Former serviceman teaching boat builders of the future
Published: 24th November 2020
A lecturer who retrained after completing 22 years of service in the Military is highlighting to others the massive amount of retraining options available.
Study Programme Manager for Boatbuilding at Falmouth Marine School, Chris Bosanko – Green, spent nine years in the Royal Air Force and 13 years in the Army before he had to consider his options for resettlement.
“Looking through the multitude of resettlement magazines that are readily available to personnel at this endpoint of their military careers, I was drawn most to the thought of using the practical skills I had learned early in life and in particular woodworking, which I had continued to practice as a hobby,” Chris explained.
“The one trade encompassing these skills that really stood out to me was boatbuilding, the challenge of building something like nothing else I had made from timber before. Sailing was something I had always enjoyed and also something that I wanted to explore and learn more about.”
For Chris’ final posting he returned to Cornwall where he met CEO of the forces sail training charity Turn To Starboard, Shaun Pascoe.
Chris was offered a place on their Yachtmaster programme for ex-servicemen. He completed a number of RYA qualifications with Turn to Starboard. He also completed RYA powerboat courses and a marine diesel engine course, all in preparation for his transition to Boatbuilding.
After completing his final day in uniform, Chris finished his boatbuilding training at Falmouth Marine School.
“Skills taught during this course included basic joinery, marine specific joinery, traditional wooden boat building techniques, modern wooden boatbuilding techniques and skills required for the fabrication and repair of composite constructed boats,” Chris explained.
“The best part of the course was being able to practice and develop these skills on live boat projects, in-line with industry standards.”
Chris registered his own company and started to undertake some small paid jobs.

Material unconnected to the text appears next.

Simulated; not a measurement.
{"material": "Pm-3m TiTc(110) on R-3 MgPSe₃(0001)", "family": "metals on semiconductors and insulators", "design": {"substrate": "MgPSe3", "film": "TiTc", "fit": 1}, "method": "One abrupt interface between two stoichiometric slabs in vacuum, at 0 K, with the film strained to the substrate. Indices are on the axes of each space group's standard setting. Each crystal was relaxed beforehand in r²SCAN+rVV10 in VASP. The learned potential PET-MAD ranked its faces and endings, and with D3 chose the arrangement, and but for magnetic metals and some other magnets set the film's thinning and inner displacements and each slab's far face, which DFT holds as they are. r²SCAN+rVV10 in our DFT code (PAW, 480 eV, dipole correction) relaxed up to 6 Å on each side of the interface, and the same atoms of each slab alone, for up to three pairs of endings. The values are those of the pair with the highest work of separation less the cost of its two cuts, which is the potential's less what the bare slabs gain in DFT. Band edges are those of the unstrained bulk crystals in HSE06, plus any spin–orbit shift from r²SCAN in VASP, lined up by the atoms' potentials in each slab's middle, and followed to the interface along any field there.", "check_against_measurements": {"summary": "The barriers were compared with published measurements on 249 pairs, whatever face was measured and with a pair's two barriers related by its measured gap, and were 0.45 eV off for electrons and 0.53 for holes (root mean square), with the largest misses on wide gaps. Their differences between two substrates under one metal beat predicting none, though for electrons only narrowly without the gaps of over 5 eV, but those between two metals on one substrate didn't: they were 0.44 eV off against 0.38, though 70% of those measured at 0.2 eV or more had the right sign. The works were compared with those of 62 pairs, mostly from liquid drops on ceramics or glass and then raised by 28% (the median by which the solid metals' calculated surface energies exceed their liquids' measured surface tensions), and were 0.76 J/m² too high on average, most of all on nitrides, SiC and diamond, and their differences were worse than predicting none (1.04 against 0.54 J/m²). The dipole is unchecked. Where two metals' barriers were calculated to differ by 0.65 eV or more, the measured difference was typically a third of that, so a ranking of metals is the calculation's, and may not hold in real contacts. The 25 electron barriers that were calculated at 0.6 eV or less, with 1.5 eV or more for holes, were 0.5 eV too low on average. About a fifth of the library was added after this comparison: most of its magnets, ordered alloys and semimetals, every crystal of over 24 atoms, and those with Pr, Nd or a noble gas. Eleven electron barriers with those metals, seven of them Cr's, were then 0.77 eV off, or 0.43 without Cr on BN, which was 2.2 eV too low. Three more were stopped unfinished.", "properties": {"electron barrier": {"bar": "missed, with an error in a change of substrate of 0.63 eV, against a bar of 0.40 and 1.31 for predicting no change", "least_change_taken_as_resolved": "0.65 eV"}, "hole barrier": {"bar": "missed, with an error in a change of substrate of 0.80 eV, against a bar of 0.40 and 1.71 for predicting no change", "least_change_taken_as_resolved": "0.8 eV"}}, "failed": {"a barrier's change between two metals on one substrate": "an error of 0.44 eV, against a bar of 0.40 and 0.38 for predicting no change", "work of separation": "an error in a change of 1.04 J/m², against a bar of 0.45 and 0.54 for predicting no change"}}, "known_limit": "Against measurements of liquid metals on crystals with a gap, this method's works of separation did worse than predicting no change. They are those of ideal, clean faces, and can be many times the measured ones, above all on diamond, SiC and nitrides. Our DFT code often warns that a k-mesh, which is shifted off Γ, lacks the crystal's symmetry. For 107 bulk crystals with that warning, the HSE06 gaps were within 0.1 eV of VASP's. Its effect on the slabs is untested.", "warnings": ["Nothing tests how far the two crystals would react in time, or whether this interface could be grown. Other faces, endings or oxygen contents can give very different values."], "caution": "Some of these results are doubtful; see the notes after them.", "substrate": {"formula": "MgPSe3", "space_group": "R-3", "lattice_lengths_A": [6.392, 6.392, 20.19], "face": "(0001)", "cells_in_the_ending": 1, "outer_planes_before_relaxing": "Se₃, P at 0.6 Å, Mg₂ at 1.7 Å, P at 2.8 Å", "on_the_relaxed_bare_face": "each element's outermost atom lies at a depth of 0.0 Å for Se, 0.6 Å for P and 1.7 Å for Mg", "hse06_gap_eV": 3.0, "r2scan_rvv10_gap_without_spin_orbit_coupling_eV": 2.45, "spin_orbit_coupling_included": true, "bare_ionisation_energy_eV": 6.61, "bare_electron_affinity_eV": 3.61}, "film": {"formula": "TiTc", "space_group": "Pm-3m", "lattice_lengths_A": [3.088, 3.088, 3.088], "face": "(110)", "cells_in_the_ending": 1, "outer_planes_before_relaxing": "TiTc, TiTc at 2.2 Å", "on_the_relaxed_bare_face": "each element's outermost atom lies at a depth of 0.0 Å for Tc and 0.1 Å for Ti", "note": "The lattice lengths are the unstrained crystal's, and the bare levels the strained film's.", "bare_work_function_eV": 4.64}, "fit": "8 cells of TiTc(110) on 3 of MgPSe₃(0001), with [001] along [1-210], in 106.1 Å² and 186 atoms; the film is strained by +3.5% and −4.9% in the plane and +1.9% along its normal", "values": {"electron_barrier_eV": 1.63, "hole_barrier_eV": 1.38, "work_of_separation_J_per_m2": 2.77, "shortest_distance_across_A": 2.35, "interface_dipole_eV": -0.6}, "standard_errors": {}, "definitions": {"electron_barrier_eV": "The substrate's conduction edge less the Fermi level.", "hole_barrier_eV": "The Fermi level less the substrate's valence edge.", "work_of_separation_J_per_m2": "The energy to part the interface into two relaxed slabs, with the film still strained.", "shortest_distance_across_A": "The shortest distance between an atom of the substrate and one of the film.", "interface_dipole_eV": "How far joining raises the film's levels against the substrate's, from where a common vacuum level puts them."}, "search": ["the learned potential PET-MAD, with D3's dispersion, relaxed 32 placings, and has a work of separation of 2.95 J/m² for this one", "MgPSe₃ ends, before relaxing and in one cell of its face, in Se₃, P at 0.6 Å, Mg₂ at 1.7 Å, P at 2.8 Å", "TiTc ends, before relaxing and in one cell of its face, in TiTc, TiTc at 2.2 Å"], "other_endings": [], "bonding": "shortest distance across 2.35 Å (Tc–P, the film's atom first); contacts within 1.17 times their covalent radii and 0.7 Å of both atoms' shortest: Tc–P 5.7 per nm² at 2.35–2.59 Å, Ti–P 3.8 per nm² at 2.42–2.55 Å, Tc–Se 17.0 per nm² at 2.45–2.70 Å, Ti–Se 11.3 per nm² at 2.48–2.58 Å", "structure": {"cell_A": [[6.392, 0.0, 0.0], [-3.196, 16.606, 0.0], [0.0, 0.0, 43.2]], "symbols": "Se Se Se P Mg Mg P Se Se Se Se Se Se P Mg Mg P Se Se Se Se Se Se P Mg Mg P Se Se Se Se Se Se P Mg Mg P Se Se Se Se Se Se P Mg Mg P Se Se Se Se Se Se P Mg Mg P Se Se Se Se Se Se P Mg Mg P Se Se Se Se Se Se P Mg Mg P Se Se Se Se Se Se P Mg Mg P Se Se Se Ti Tc Ti Tc Ti Tc Ti Tc Ti Tc Ti Tc Ti Tc Ti Tc Ti Tc Ti Tc Ti Tc Ti Tc Ti Tc Ti Tc Ti Tc Ti Tc Ti Tc Ti Tc Ti Tc Ti Tc Ti Tc Ti Tc Ti Tc Ti Tc Ti Tc Ti Tc Ti Tc Ti Tc Ti Tc Ti Tc Ti Tc Ti Tc Ti Tc Ti Tc Ti Tc Ti Tc Ti Tc Ti Tc Ti Tc Ti Tc Ti Tc Ti Tc Ti Tc Ti Tc Ti Tc Ti Tc Ti Tc Ti Tc", "substrate_atoms": 90, "positions_from_the_learned_potential_A": [[4.24, 3.67, 6.61], [4.25, 0.02, 6.61], [1.08, 1.84, 6.61], [3.19, 1.84, 7.22], [-0.0, 3.69, 8.32], [6.39, 0.0, 8.34], [3.2, 1.85, 9.43], [2.15, 0.02, 10.04], [2.13, 3.67, 10.04], [5.3, 1.86, 10.04], [1.04, 1.84, 13.32], [4.27, 3.72, 13.32], [1.09, 5.51, 13.32], [0.0, 0.0, 13.93], [3.2, 1.85, 15.01], [0.0, 3.69, 15.06], [3.2, 5.54, 16.14], [2.16, 3.7, 16.75], [5.32, 1.82, 16.75], [2.11, 0.02, 16.75], [1.07, 5.44, 19.98], [1.08, 1.93, 19.95], [4.49,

“On successful completion of the course I continued with my business venture, with a view to making it as successful a company as I possibly could,” he continued.
“In 2018 I became a boatbuilding instructor at Falmouth Marine School.”
This year Falmouth Marine School is celebrating 100 years of teaching boatbuilding skills to the marine industry.
Head of Falmouth Marine School, Steve Taylor, said Chris has “become a great asset to the boatbuilding department at Falmouth Marine School.”
“His transferable skills learnt in the forces have been very useful in his teaching career, they have allowed him to develop himself into the role and his thirst for self-development and knowledge really show.”
“I’m very proud to be a part of this College in such a monumental year and I look forward to teaching the boat builders of the future for many more years to come,” Chris continued.
“This is a job that I get so much from; watching students that have never undertaken any woodwork training in their lives, work together to produce, repair and restore some absolutely fantastic boats.
“The achievements of some of these learners in a relatively short space of time is absolutely phenomenal.”
When Chris retired from the military, he never thought he would end up teaching in Further Education.
“I know think that this is a role that service life prepares us well for. In any trade and any vocational qualification, teaching is about sharing knowledge, developing understanding, promoting learning within an engaging environment, coaching, mentoring, assessing and preparing learners for progression into industry.”
“I get immense satisfaction from watching the growth of my learners from day one to completion of their course; and the sense of achievement on their faces when we launch our boats at the end of the year is just priceless.”
“If you meet the criteria for a particular subject, I couldn’t recommend teaching within the FE sector highly enough,” Chris concluded.